In order to establish an instantaneous displacement current of `1 mA` in the space between the plates of `2 mu F` parallel plate capacitor, the rate of change of potential difference needed to be applied is

To solve the problem of finding the rate of change of potential difference required to establish an instantaneous displacement current of 1 mA in a parallel plate capacitor of capacitance 2 µF, we can follow these steps: ### Step-by-Step Solution: 1. **Understand the Concept of Displacement Current**: The displacement current \( I_d \) is related to the rate of change of electric flux.
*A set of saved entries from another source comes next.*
{"formula": "hexagonal GeRuSc", "sg": "P-62m", "lab value": "a = 6.948 Å (Guinier powder X-ray diffraction)", "xc": "r²SCAN", "volumetric mass density [g/cm³]": 7.512, "average nearest-neighbor distance [Å]": 2.596, "a-axis lattice constant [Å]": 6.951, "c [Å]": 3.465, "average nearest-neighbor distance at the 12-coordinate Ru site [Å]": 2.850}
{"formula": "tetragonal AgAl3As2Se2", "sg": "P-4m2", "xc": "r²SCAN", "remark": "without LO-TO splitting", "maximum zone-center phonon frequency (no LO-TO splitting) [cm-1]": 404}
{"formula": "tetragonal BeCd4S5", "sg": "I-4m2", "xc": "PBEsol+U", "electron effective mass m* [m_0]": 0.16}
{"formula": "rhombohedral AlO3Y", "sg": "R-3", "xc": "PBEsol", "Debye temperature derived from elastic moduli [K]": 564.9}
{"formula": "trigonal B3P2Sb", "sg": "P3m1", "case": "+1% biaxial strain parallel to (0001)", "xc": "r²SCAN", "remark": "without LO-TO splitting", "maximum zone-center phonon frequency (no LO-TO splitting) [cm-1]": 793}
{"formula": "cubic CoMnRhSi", "sg": "F-43m", "xc": "OFR2", "atomic volume [Å³/atom]": 12.0}
{"formula": "MgTa2O6", "sg": "C2/m", "xc": "r²SCAN", "remark": "doubtful", "electron effective mass m* [m_0]": 1.68}
{"formula": "Ba2AlTaO6", "sg": "Fm-3m", "case": "+1.5% uniaxial strain along [001]", "xc": "PBEsol", "strain energy [meV per atom]": 1.521, "uniaxial stress (+ tensile, − compressive) [GPa]": 2.686}
{"formula": "Cu3Au-type MnNi3", "xc": "PET-OMat-S (machine-learned potential)", "remark": "without LO-TO splitting", "maximum zone-center phonon frequency (no LO-TO splitting) [cm-1]": 287}
{"formula": "cubic InPd", "sg": "Pm-3m", "lab value": "a = 3.246 Å (CsCl type)", "xc": "r²SCAN", "a-axis lattice constant [Å]": 3.267, "volumetric mass density [g/cm³]": 10.54, "average nearest-neighbor distance [Å]": 2.829}
{"formula": "cubic RhScTe", "sg": "F-43m", "xc": "PBEsol", "atomic volume [Å³/atom]": 20.1}
{"formula": "trigonal Be3Sb2", "sg": "P-3m1", "xc": "HSE06", "calculated bandgap energy [eV]": 0.00}
{"formula": "trigonal Cd3La2Y", "sg": "P-3m1", "xc": "PET-MAD-S 1.6 (machine-learned potential)", "isotropic shear modulus μ (Hill approximation) [GPa]": 17.18, "Hill-averaged Young's modulus [GPa]": 46.43, "Γ-point frequency of the computational cell's topmost phonon branch [cm-1]": 117.2, "ΔH_mix relative to LaCd (Pm-3m) and YCd (Pm-3m) [meV per atom]": 12, "Poisson's ratio from the Hill-averaged bulk and shear moduli": 0.351, "polycrystalline longitudinal sound velocity [km/s]": 3.324}
{"formula": "hexagonal AlB8Hf2Ta", "sg": "P6/mmm", "case": "constrained to the TaNb2AlB8 lattice", "xc": "PBEsol", "room-temperature resistivity [μΩ-cm]": 11.2}
{"formula": "rhombohedral ordered In0.75Ga0.25Se", "sg": "R3m", "case": "uniaxial [11-20] strain of -0.8%", "xc": "HSE06+D3(BJ)", "atomic volume [Å³/atom]": 26.8}
{"formula": "SrAcAlO4", "sg": "I4mm", "xc": "r2SCAN+D4", "one-third of the trace of the high-frequency dielectric tensor": 3.874, "isotropically averaged refractive index n(λ → ∞)": 1.968, "optical birefringence (extraordinary minus ordinary)": 0.000}
{"formula": "tetragonal CuGeZr2", "sg": "P4/mmm", "case": "constrained to the Ti2CuGe lattice", "xc": "N12", "remark": "without LO-TO splitting", "maximum zone-center phonon frequency (no LO-TO splitting) [cm-1]": 325}
{"formula": "orthorhombic H2IKS", "sg": "Pmma", "xc": "PBEsol", "remark": "without LO-TO splitting", "maximum zone-center phonon frequency (no LO-TO splitting) [cm-1]": 2378}
{"formula": "orthorhombic Ga2IrSc", "sg": "Cmcm", "case": "at p = 1.5 GPa", "xc": "HSE06", "calculated bandgap energy [eV]": 0.00}
{"formula": "tetragonal CN2Nb4", "sg": "I-4m2", "xc": "PBEsol", "bulk modulus K [GPa]": 290}
{"formula": "tetragonal CsRbTe", "sg": "P4/nmm", "case": "-3% biaxial strain parallel to (001)", "xc": "r²SCAN", "atomic volume [Å³/atom]": 54.1}
{"formula": "tetragonal BiO2Y2", "sg": "I4/mmm", "case": "+4.5% strain along the [100] axis, no transverse cell relaxation", "xc": "PBEsol", "remark": "without LO-TO splitting", "maximum zone-center phonon frequency (no LO-TO splitting) [cm-1]": 510}
{"formula": "cubic Cu4InLu", "sg": "F-43m", "case": "+3.6% equibiaxial strain in (001), other strain components zero", "xc": "PBEsol", "lowest ω_opt(Γ) (< 0 if imaginary) [cm-1]": 97.44}
{"formula": "Ca2Al2Se5", "sg": "P-3m1", "xc": "HSE06+D3", "calculated minimum direct energy gap [eV]": 1.707}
DFT results

Crystal; Space group; System; Theory; Result
ZrV2N3; P4/mmm; on the lattice of ZrTi2N3; DFT-r2SCAN; "density of states within about 0.4 eV of the Fermi level 0.580 states/eV per atom; spin polarisation near the Fermi level 60.27 %; largest spin moment on one atom 1.736 μB"
SnS2; I4/mcm; -; DFT (LDA); density of states within about 0.4 eV of the Fermi level 0.076 states/eV per atom
Y6Zn3AlGa2; Immm, #71; -; HISS; density of states within about 0.4 eV of the Fermi level 0.452 states/eV per atom
Ru2CuPtO8; Immm, #71; -1% (100) biaxial strain; r²SCAN+SOC; "density of states within about 0.4 eV of the Fermi level 0.577 states/eV per atom; energy relative to the unstrained cell 2.251 meV/atom; mean in-plane stress, positive in tension -3.408 GPa"
Mo6AlSn; Pm-3, #200; -; DFT-PBEsol; "density of states within about 0.4 eV of the Fermi level 0.501 states/eV per atom; shear modulus (Hill average) 121.8 GPa; Young's modulus (Hill average) 312.0 GPa; highest zone-centre vibration of the computed cell 330.3 cm⁻¹; energy of mixing from Mo3Sn and Mo3Al in the Pm-3n structure 5.349 meV/atom; Poisson's ratio (Hill average) 0.281"
Ca2Co4B4ON; Cmmm, #65; -; DFT-PBEsol; density of states within about 0.4 eV of the Fermi level 0.528 states/eV per atom
ordered TiS0.5Se1.5; C2/m, #12; -; DFT (LDA); density of states within about 0.4 eV of the Fermi level 0.378 states/eV per atom
Si3C; P3m1, #156; at 9 gigapascals; DFT (LDA); density of states within about 0.4 eV of the Fermi level 0.297 states/eV per atom
NbAuZn2; Cmmm, #65; -; r²SCAN+SOC; density of states within about 0.4 eV of the Fermi level 0.384 states/eV per atom
Ti4TaWAl6; C2/m; -; DFT-HSE06; density of states within about 0.4 eV of the Fermi level 0.496 states/eV per atom
W3VSi2C6; P3m1; -; DFT-HSE06; density of states within about 0.4 eV of the Fermi level 0.356 states/eV per atom
Sc4HfZrIn2; I4/mmm, #139; -; DFT-r2SCAN; "density of states within about 0.4 eV of the Fermi level 0.898 states/eV per atom; highest zone-centre vibration of the computed cell 234.5 cm⁻¹; energy of mixing from Sc2ZrIn and Sc2HfIn in the P4/mmm structure 0.765 meV/atom"
WSTe; F-43m, #216; keeping the SnSTe lattice; DFT (LDA); density of states within about 0.4 eV of the Fermi level 0.847 states/eV per atom
TiTe2; Fd-3m, #227; -; WC+SOC; density of states within about 0.4 eV of the Fermi level 0.599 states/eV per atom
Ca2MgAg; Cmmm, #65; -; DFT-PBEsol; "density of states within about 0.4 eV of the Fermi level 0.760 states/eV per atom; highest zone-centre vibration of the computed cell 195.3 cm⁻¹"
Ba6NaCd2In3; Immm, #71; -1% (010) biaxial strain; DFT-r2SCAN; "density of states within about 0.4 eV of the Fermi level 0.771 states/eV per atom; energy relative to the unstrained cell 0.770 meV/atom; mean in-plane stress, positive in tension -0.351 GPa"
Zr4Nb4Al3Ga; Amm2, #38; -; HSE12s; density of states within about 0.4 eV of the Fermi level 0.690 states/eV per atom
La3ScS4; Pm-3m; -; DFT-HSE06; "density of states within about 0.4 eV of the Fermi level 0.496 states/eV per atom; shear modulus (Hill average) 42.12 GPa; Young's modulus (Hill average) 109.1 GPa; highest zone-centre vibration of the computed cell 290.5 cm⁻¹; energy of mixing from ScS and LaS in the Fm-3m structure 120.5 meV/atom; Poisson's ratio (Hill average) 0.295"
Nb2VWAl2; C2/m; -; DFT-PBEsol; "density of states within about 0.4 eV of the Fermi level 0.778 states/eV per atom; highest zone-centre vibration of the computed cell 516.9 cm⁻¹; energy of mixing from NbVAl and NbWAl in the Imma structure -14.08 meV/atom"
Co2Pd5Pt; I4/mmm; -; r²SCAN+rVV10; "density of states within about 0.4 eV of the Fermi level 0.895 states/eV per atom; spin polarisation near the Fermi level -43.03 %; largest spin moment on one atom 2.356 μB"
rock-salt ZrC; Fm-3m; -; DFT (LDA); density of states within about 0.4 eV of the Fermi level 0.163 states/eV per atom
Ca6AgAuAl4; I4/mmm, #139; -; DFT-r2SCAN; density of states within about 0.4 eV of the Fermi level 0.509 states/eV per atom
Ti3AlN; P4/mbm, #127; keeping the Ti3GaN lattice; TM; density of states within about 0.4 eV of the Fermi level 0.778 states/eV per atom
SiC2P4; Pn-3m, #224; -; DFT (LDA); density of states within about 0.4 eV of the Fermi level 0.593 states/eV per atom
DFT results

When indium carbide (InC) (space group P6_3mc) is calculated with PBEsol, the electronic density of states near the Fermi level (within about 0.2 eV) is 0.649 states/eV per atom and the average band velocity magnitude at E_F is 4.987 10⁵ m/s. We ran LDA on BeGeBi2 (space group R3m) and found that its electronic density of states near the Fermi level (within about 0.2 eV) is 0.161 states/eV per atom and its average band velocity magnitude at E_F is 6.665 10⁵ m/s. We ran optB88-vdW on PtSTe (space group P-6m2) (lattice parameters set to WSTe values) and found that its electronic density of states near the Fermi level (within about 0.2 eV) is 0.682 states/eV per atom. When calcium gallium carbide (CaGa2C2) (space group P2/m) is calculated with WC, the electronic density of states near the Fermi level (within about 0.2 eV) is 0.321 states/eV per atom. When Ti2NbVN4 (space group R3m) (+3% biaxial strain in the (10-10) plane, other dimensions held) is calculated with PBEsol, the electronic density of states near the Fermi level (within about 0.2 eV) is 0.544 states/eV per atom, the strain energy E_s is 36.25 meV per atom and the mean biaxial stress (tension positive) is 19.38 GPa. When AuCu3Sn4 intermetallic (space group P2/m) (under biaxial strain of -0.8% in the (001) plane) is calculated with PBE, the electronic density of states near the Fermi level (within about 0.2 eV) is 0.346 states/eV per atom and the mean biaxial stress (tension positive) is -0.452 GPa. When CaSbO3 (space group Pm-3m) is calculated with PBEsol, the electronic density of states near the Fermi level (within about 0.2 eV) is 0.139 states/eV per atom. We ran r2SCAN+rVV10 on rocksalt LaBi and found that its electronic density of states near the Fermi level (within about 0.2 eV) is 0.093 states/eV per atom. We ran PBE on Ta (space group Im-3m) and found that its electronic density of states near the Fermi level (within about 0.2 eV) is 1.341 states/eV per atom and its average band velocity magnitude at E_F is 5.911 10⁵ m/s. When hafnium zirconium titanium nitride (HfZrTiN3) (space group P3m1) (under biaxial strain of +0.75% in the (0001) plane) is calculated with PBE, the electronic density of states near the Fermi level (within about 0.2 eV) is 0.362 states/eV per atom, the strain energy E_s is 1.645 meV per atom and the mean biaxial stress (tension positive) is 3.293 GPa. When Co (space group Im-3m) is calculated with PBE, the electronic density of states near the Fermi level (within about 0.2 eV) is 1.465 states/eV per atom, the average band velocity magnitude at E_F is 3.286 10⁵ m/s, the electron spin polarization in an energy window around E_F is -79.66 % and the maximum local spin moment is 1.800 μ_B. Experiment gives Co (Im-3m) an ordered moment of 1.7 μB (film, for Co). When zirconium niobium nitride (ZrNbN2) (space group P-6m2) (under uniaxial strain of +1.2% in the [11-20] direction) is calculated with SCAN, the electronic density of states near the Fermi level (within about 0.2 eV) is 0.398 states/eV per atom and the average band velocity magnitude at E_F is 4.182 10⁵ m/s. When chromium silicide (CrSi) (space group Pm-3m) is calculated with SCAN, the electronic density of states near the Fermi level (within about 0.2 eV) is 0.632 states/eV per atom, the average band velocity magnitude at E_F is 3.584 10⁵ m/s, the electron spin polarization in an energy window around E_F is -76.19 % and the maximum local spin moment is 1.919 μ_B. When a 2D sheet of titanium selenide (TiSe2) (both in-plane lattice constants changed by +2%) is calculated with LDA (VWN)+SOC (remark: doubtful), the electronic density of states near the Fermi level (within about 0.2 eV) is 0.243 states/eV per atom. When gold aluminum selenide (AuAlSe2) (space group R3m) is calculated with PBE, the electronic density of states near the Fermi level (within about 0.2 eV) is 0.158 states/eV per atom and the average band velocity magnitude at E_F is 3.188 10⁵ m/s. We ran LDA on Mg2ScTa (space group Pmm2) (+2.4% biaxial strain in the (001) plane) and found that its electronic density of states near the Fermi level (within about 0.2 eV) is 0.848 states/eV per atom, its strain energy E_s is 7.756 meV per atom and its mean biaxial stress (tension positive) is 2.938 GPa. We ran LDA on tistarite (Ti2O3) (remark: doubtful) and found that its electronic density of states near the Fermi level (within about 0.2 eV) is 0.407 states/eV per atom. We ran r²SCAN on strontium niobium tin oxide (Sr2NbSnO6) (space group I4/m) and found that its electronic density of states near the Fermi level (within about 0.2 eV) is 0.171 states/eV per atom. When hafnium tantalum silicide (HfTaSi2) (space group Immm) is calculated with r²SCAN, the electronic density of states near the Fermi level (within about 0.2 eV) is 0.373 states/eV per atom and the average band velocity magnitude at E_F is 6.862 10⁵ m/s. When PbCaFeTaO6 (space group F-43m) is calculated with PBE, the electronic density of states near the Fermi level (within about 0.2 eV) is 0.418 states/eV per atom, the electron spin polarization in an energy window around E_F is -99.99 % and the maximum local spin moment is 0.845 μ_B. When SnSi3Ge4 (space group P3m1) (under biaxial strain of +1% in the (11-20) plane) is calculated with PBEsol, the electronic density of states near the Fermi level (within about 0.2 eV) is 0.049 states/eV per atom, the strain energy E_s is 2.098 meV per atom and the mean biaxial stress (tension positive) is 1.524 GPa. We ran PBE on MnP-type PdSi (space group Pnma) and found that its electronic density of states near the Fermi level (within about 0.2 eV) is 0.277 states/eV per atom. We ran rVV10 on TaWCN (space group R3m) and found that its electronic density of states near the Fermi level (within about 0.2 eV) is 0.313 states/eV per atom and its average band velocity magnitude at E_F is 6.777 10⁵ m/s. We ran PBE on CsCl-type MgSc and found that its electronic density of states near the Fermi level (within about 0.2 eV) is 1.230 states/eV per atom, its average band velocity magnitude at E_F is 3.077 10⁵ m/s, its shear modulus (VRH average) is 29.54 GPa, its Hill-averaged Young's modulus is 74.06 GPa, its elastic tensor component C11 is 65.51 GPa and its elastic tensor component C12 is 42.32 GPa.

According to Maxwell's equations, the displacement current can be expressed as: \[ I_d = \epsilon_0 \frac{d\Phi_E}{dt} \] where \( \Phi_E \) is the electric flux. 2. **Express Electric Flux**: The electric flux \( \Phi_E \) through the capacitor can be expressed as: \[ \Phi_E = E \cdot A \] where \( E \) is the electric field between the plates and \( A \) is the area of the plates. 3. **Relate Electric Field to Potential Difference**: The electric field \( E \) between the plates of a capacitor is related to the potential difference \( V \) and the distance \( d \) between the plates: \[ V = E \cdot d \quad \Rightarrow \quad E = \frac{V}{d} \] 4. **Substitute Electric Field into the Flux Equation**: Substitute \( E \) into the electric flux equation: \[ \Phi_E = \frac{V}{d} \cdot A \] 5. **Differentiate Electric Flux**: Taking the derivative of electric flux with respect to time gives: \[ \frac{d\Phi_E}{dt} = \frac{A}{d} \frac{dV}{dt} \] 6. **Substitute into the Displacement Current Equation**: Now substitute \( \frac{d\Phi_E}{dt} \) back into the displacement current equation: \[ I_d = \epsilon_0 \frac{A}{d} \frac{dV}{dt} \] 7. **Express Capacitance**: Recall that the capacitance \( C \) of a parallel plate capacitor is given by: \[ C = \frac{\epsilon_0 A}{d} \] Therefore, we can rewrite the equation for displacement current as: \[ I_d = C \frac{dV}{dt} \] 8. **Rearranging for \( \frac{dV}{dt} \)**: Rearranging gives: \[ \frac{dV}{dt} = \frac{I_d}{C} \] 9. **Substituting Known Values**: Now substitute the given values: - \( I_d = 1 \, \text{mA} = 1 \times 10^{-3} \, \text{A} \) - \( C = 2 \, \mu\text{F} = 2 \times 10^{-6} \, \text{F} \) Thus, \[ \frac{dV}{dt} = \frac{1 \times 10^{-3}}{2 \times 10^{-6}} = \frac{1}{2} \times 10^{3} = 500 \, \text{V/s} \] ### Final Answer: The rate of change of potential difference needed to establish an instantaneous displacement current of 1 mA is: \[ \frac{dV}{dt} = 500 \, \text{V/s} \]